North Lake location in Seattle for two years. The subsequent bill of sale, pictured below, is a model of legal brevity that makes you wonder how many square feet of office space the Standard Oil legal department took up at corporate headquarters. If this was a typical legal document, a broom closet might have sufficed.

We could tell you what Meyer Sign & Advertising paid Standard Oil for a dismantled World’s Fair exhibit, lock, stock, and flagpole, but then we’d have to kill you. Suffice it to say that the price was considerably less than that of the laptop computer with which this story was composed.
This is the House that John Built
At the time John Meyer was concluding his transaction with his friend Arnold Hinckley, his sign company was located in downtown Mount Vernon (some 60 miles north of Seattle, in what is known as the Skagit Valley), across from a former Greyhound bus depot. To pave the way for a business expansion, John purchased an acre of land at what is his company’s current site off Old Highway 99, and got a building permit from the city of Mount Vernon. Proponents of “small government” should take note that the cost of the permit was one dollar. That’s right…one dollar.
Once dismantled, the shell of the Chevron building was made up of 20×20 squares. “We had to make a few trips at night to get all eight squares,” Martin remembers. “We had a wide load, so we moved them at night to lessen our impact on traffic.” The sole instructions Standard Oil provided for reassembling the building were as brief as the bill of sale: hang the panels upside down so the pattern is not obviously a chevron– compelling evidence that the concept of “brand management” pre-dates the late 20th Century.

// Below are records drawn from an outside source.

tetragonal ZrO₂ (P42/nmc) with cation sites 6.25% occupied by Ge and O sites 3.12% vacant, uncompensated, relaxed lattice parameters and positions (zero stress), one Zr₃₀Ge₂O₆₂ SQS, no configurational averaging
functional: r2SCAN+rVV10
mean Born effective charge of Ge: 2.91 e
mean Born effective charge of Zr: 5.44 e
mean Born effective charge of O: -2.73 e

orthorhombic Pca2_1 Hf₀.₅Zr₀.₅O₂ doped with Ge on 3.12% of the cation sites, with uncompensated vacancies on 1.56% of the O sites, relaxed lattice parameters and positions (zero stress), one Zr₁₆Hf₁₅GeO₆₃ SQS, no configurational averaging
functional: r2SCAN+rVV10
mean Born effective charge of Ge: 3.02 e
mean Born effective charge of Hf: 5.26 e
mean Born effective charge of Zr: 5.32 e
mean Born effective charge of O: -2.65 e

Hf₀.₅Zr₀.₅O₂ with the monoclinic P21/c structure and 6.25% cationic substitution by Ge, in-plane cell vectors of the polar phase's (001) plane scaled by 0% biaxial strain, own orientation of lowest energy, one special quasi-random Hf₁₅Zr₁₅Ge₂O₆₄ cell
functional: r2SCAN+rVV10
mean Born effective charge of Ge: 4.44 e
mean Born effective charge of Hf: 5.15 e
mean Born effective charge of Zr: 5.25 e
mean Born effective charge of O: -2.58 e

ZrO₂:Ge,Ti (3.12 and 3.12 cat%, respectively) in the monoclinic P21/c phase, relaxed lattice parameters and positions (zero stress), one Zr₃₀GeTiO₆₄ SQS, no configurational averaging
functional: r2SCAN+rVV10
mean Born effective charge of Ge: 4.50 e
mean Born effective charge of Zr: 5.31 e
mean Born effective charge of Ti: 5.19 e
mean Born effective charge of O: -2.64 e

monoclinic (P21/c) HfO2 with Ge on 25% of the cation sites, stress-free, one quasi-random Hf24Ge8O64 cell
functional: r2SCAN+rVV10
remark: the monoclinic phase is strongly distorted
mean Born effective charge of Ge: 4.37 e
mean Born effective charge of Hf: 5.12 e
mean Born effective charge of O: -2.47 e

polar orthorhombic (Pca21) Hf0.25Zr0.75O2 with Ge on 6.25% of the cation sites, stress-free, one quasi-random Zr23Hf7Ge2O64 cell
functional: r2SCAN+rVV10
mean Born effective charge of Ge: 4.45 e
mean Born effective charge of Zr: 5.34 e
mean Born effective charge of Hf: 5.26 e
mean Born effective charge of O: -2.63 e

polar orthorhombic ZrO₂ with Ge substituting for 9.38% of the cations, relaxed lattice parameters and positions (zero stress), one Zr₂₉Ge₃O₆₄ SQS, no configurational averaging
functional: r2SCAN+rVV10
remark: the polar phase is strongly distorted
mean Born effective charge of Ge: 4.44 e
mean Born effective charge of Zr: 5.36 e
mean Born effective charge of O: -2.64 e

polar orthorhombic ZrO₂ with Ge substituting for 6.25% of the cations, (001) film, εxx = εyy = -1%, single SQS cell (Zr₃₀Ge₂O₆₄)
functional: r2SCAN+rVV10
mean Born effective charge of Ge: 4.47 e
mean Born effective charge of Zr: 5.36 e
mean Born effective charge of O: -2.65 e

polar orthorhombic (Pca21) ZrO2 with Ge on 6.25% of the cation sites and uncompensated vacancies on 1.56% of the O sites, stress-free, one quasi-random Zr30Ge2O63 cell
functional: r2SCAN+rVV10
mean Born effective charge of Ge: 3.63 e
mean Born effective charge of Zr: 5.37 e
mean Born effective charge of O: -2.67 e

tetragonal (P42/nmc) Hf₀.₂₅Zr₀.₇₅O₂ doped with 3.12 at.% Ge (cation basis), relaxed lattice parameters and positions (zero stress), one Zr₂₄Hf₇GeO₆₄ SQS, no configurational averaging
functional: r2SCAN+rVV10
mean Born effective charge of Ge: 3.86 e
mean Born effective charge of Zr: 5.41 e
mean Born effective charge of Hf: 5.36 e
mean Born effective charge of O: -2.68 e

tetragonal (P42/nmc) ZrO₂ with Ge on 12.5% of the cation sites, the dopants occupying adjacent cation planes in turn, normal to the c axis of the polar phase, Zr₂₈Ge₄O₆₄ cell at its equilibrium lattice parameters
functional: r2SCAN+rVV10
mean Born effective charge of Ge: 3.98 e
mean Born effective charge of Zr: 5.40 e
mean Born effective charge of O: -2.61 e

polar orthorhombic (Pca21) Hf₀.₅Zr₀.₅O₂ with Ge on 3.12% of the cation sites and Ti on 3.12% of the cation sites, relaxed lattice parameters and positions (zero stress), one Hf₁₅Zr₁₅GeTiO₆₄ SQS, no configurational averaging
functional: r2SCAN+rVV10
mean Born effective charge of Ge: 4.42 e
mean Born effective charge of Hf: 5.25 e
mean Born effective charge of Zr: 5.33 e
mean Born effective charge of Ti: 5.30 e
mean Born effective charge of O: -2.63 e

Calculated properties

crystal  symmetry  system  experiment  method  remark  atomic volume [Å^3/atom]
Ti8Fe2ZnCd  I4/mmm  -0.75% uniaxial strain along [001]  -  r²SCAN  -  15.6
GaBr2  C2/m  -  -  HSE06+D3  -  34.6
Ti3Si4  I4/mmm  -  -  r²SCAN+rVV10+SOC  -  14.5
ZnTe  P6422  -  ZnTe (F-43m): volume 28.22 Å³/atom (diffraction)  r²SCANh  -  25.8
ScAgCd2  Fm-3m  +0.8% biaxial strain in the (111) plane  -  r²SCAN  -  19.9
CaTiF6  R-3  -  CaTiF6 (R-3m): volume 16.99 Å³/atom (diffraction)  r²SCAN  -  17.5
MgZnAl  Imma, orthorhombic  -  -  r²SCAN  -  17.3
ordered CdS0.75Te0.25  Cmmm, orthorhombic  -  -  LDA  -  21.0
RbK2Cu3P2  R-3m, rhombohedral  -  -  r²SCAN+D4  -  23.3
Nb2MoAu  Fm-3m, cubic  -  -  LDA  -  16.7
Zn3InGaO6  R3m, rhombohedral  -  -  r²SCAN+D3(BJ)  -  11.6
NiIn2  Fm-3m  +1% biaxial strain in the (001) plane  -  HSE06  -  19.8
Zn2SnPbSb4  I-4, tetragonal  1.5 GPa  -  PET-OMat-S (machine-learned potential)  -  32.3
CaTl2I4  C2/m, monoclinic  2 GPa  -  LDA  -  33.7
AgZnSbO4  I-4, tetragonal  -  -  PBEsol  -  16.5
AgI  Cmme, orthorhombic  -  AgI (P6mm): volume 34.45 Å³/atom (diffraction)  r²SCAN+D3(BJ)  doubtful: it relaxed to a cell whose proportions differ from the given one's by over 8%  34.9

With a bit of engineering consulting, John determined the foundation needs of his new shop, and put it together piece-by-piece. As Martin recollects, “It was just a shell in the beginning — we drove trucks through the center. Over time, we added a floor for office operations and further extended the fabrication area, so it’s gone through quite a transformation — but it’s held up. We’re due to repaint and refurbish it.”
An Interesting Story
As we come to the end of this narrative, we go back to its beginning and revisit the question of John Meyer’s marketing savvy. As a good salesman, you might think that his motivation to buy a building from the 1962 World’s Fair, rather than build from scratch, would come from recognizing its intrinsic PR value. Martin, to the contrary, believes the reason was simpler than that: his father-in-law wanted to expand, and he knew a good deal when he saw one. And, of course, there was the added bonus of helping out a friend.

Although John refrained from promoting his company’s Skagit Valley link to the Seattle World’s Fair (his 1987 letter to The Seattle Times notwithstanding), Martin admits that John, “liked that it made an interesting story.” So John, we hope we did the tale justice; and if any of A.C. Hinckley’s descendants happen to be reading this, we hope you’ll share your side of the story as well. Like John Meyer and Arnold Hinckley, it’s truly one of a kind.